* [Exercise description]
Using the text on common mistakes in A/B tests, answer these:
(a) With what kind of testing method can peeking be done safely?
(b) What is described as the only bad outcome of a test?
(c) What one solution is offered to help combat all three common mistakes?

* [Reading passage]
____

Common Mistakes When Running A/B Tests
There are a few. When running a test, there are multiple places where one can misstep to put the test, and the program, in jeopardy:
- Peeking at your test. If you have set up a beautiful fixed horizon A/B test, but then you peek for results and call it before the sample size is reached, you have now lost all the benefit of your planning and statistical rigor. Your “result” now means nothing. Bummer. (Of course, if you are using a sequential testing method, peeking can be done safely!)
- Not checking the tracking. There is a certain amount of risk with every test—risk to the site, the customer experience, and, most importantly, the business. If proper oversight is not taken before and during the test, it could cause harm. And worse, it could go unnoticed for quite some time. Tracking is also how you collect the data needed to understand your results, so if it isn’t there, the test can tell you nothing. The only bad outcome of a test is having nothing to learn from. This mistake leads to re-fielding tests, loss of time, and harm done to the business.
- Not getting buy-in from the business. If stakeholders don’t have trust in a test, its results, or the program, then they will not be inclined to take action from your learnings.
These mistakes are not only harmful to your work and business, but they are wildly inefficient for your entire program.
Monitoring: Huzzah for the Solution!
The good news is that we have one solution to help combat all three common mistakes… Monitor your test!

____

* [Available data]
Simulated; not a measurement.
{"series": "Short-range repulsion between Al and another atom", "what_changes": "the other atom's element", "about": "These values are gathered from the members' own records, and the series may have further members that aren't given here. A pair of members is compared in the methods that have both. The methods disagree on it if two put it in opposite orders, each by more than any stated margin, and it's otherwise too close to tell if one is within that margin. Signs are counted likewise. A percentage is null where the mean size is within the margin. Agreement between methods doesn't show that they're right.", "quantities": [{"quantity": "the closest approach at 10 eV, in Å", "methods_and_checks": [{"for": ["H", "He", "Li", "Be", "B", "C", "N", "F", "Ne", "Na", "Mg", "Al", "Si", "P", "S", "Cl", "Ar", "K", "Ca", "Sc", "Ti", "V", "Cr", "Mn", "Fe", "Co", "Ni", "Cu", "Zn", "Ga", "Ge", "As", "Se", "Br", "Kr", "Rb", "Sr", "Y", "Zr", "Nb", "Mo", "Ru", "Rh", "Pd", "Ag", "Cd", "In", "Sn", "Sb", "Te", "I", "Xe", "Cs", "Ba", "La", "Hf", "Ta", "W", "Re", "Os", "Ir", "Pt", "Au", "Hg", "Tl", "Pb", "Bi"], "about": "All-electron calculations in PySCF, spin-unrestricted, with scalar relativity (spin-free X2C), Gaussian nuclei, density fitting and no spin–orbit coupling. The basis is Dyall's uncontracted all-electron triple-zeta one, to which we added even-tempered diffuse functions, and d and f functions in its gaps. It has no counterpoise correction. Of the functionals, r²SCAN is the main one, and only ωB97M-V has a term for dispersion. At each distance r²SCAN searched the spins and the numbers of filled σ, π, δ and φ orbitals, in the like double-zeta basis, with real orbitals and the symmetry C2v. It moved one electron at a time, tried the neighbouring distances' configurations and orbitals, and tried opposite spins on the two atoms. The other methods ranked up to twelve of its configurations within 2 eV of its lowest, in that basis. Its own lowest few and each of theirs were then run in the triple-zeta basis, where each method gives its lowest. They all start from r²SCAN's orbitals, so they can miss a state that it puts higher or lacks, as where Hartree–Fock would part the two spins further, or slide into another of the same symmetry. For each free atom, up to eight within 2 eV were run in every method. A d-block atom was also run from every high-spin filling of its s and d orbitals, and of their hybrids. Under about 100 eV, Hartree–Fock then made a like search of its own for the pair, and gives the lower of its two results. MP2 and CCSD(T) weren't run on that search's states. The turning point of a head-on collision with that energy in the centre-of-mass frame, by interpolating each method's energies. MP2 and CCSD(T) freeze the inner shells of heavy pairs. Hartree–Fock has no correlation, so it's also tallied apart. Pairs of noble gases missed our check against 26 curves of 14 pairs, which were fitted to the scattering of fast beams between 1954 and 1974, and mostly come from one review (Leonas, Sov. Phys. Usp. 15, 266 (1973)). At the middles of those curves, from 0.4 to 78 eV, r²SCAN's closest approach is off by a mean 5.4% (the mark was 5%, the signed mean is +3.7% and the worst 13%), CCSD(T)'s by 5.4% and the ZBL formula's by 9.7%. In its changes between pairs, of a mean 0.61 Å, r²SCAN is off by 21% (the mark was a third), with the right sign in 219 of the 222 over 0.1 Å. Other pairs are unchecked."}, {"for": ["Tc"], "about": "All-electron calculations in PySCF, spin-unrestricted, with scalar relativity (spin-free X2C), Gaussian nuclei, density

____

* [Response to this exercise]
(a) A sequential testing method.
(b) Having nothing to learn from.
(c) Monitoring your test.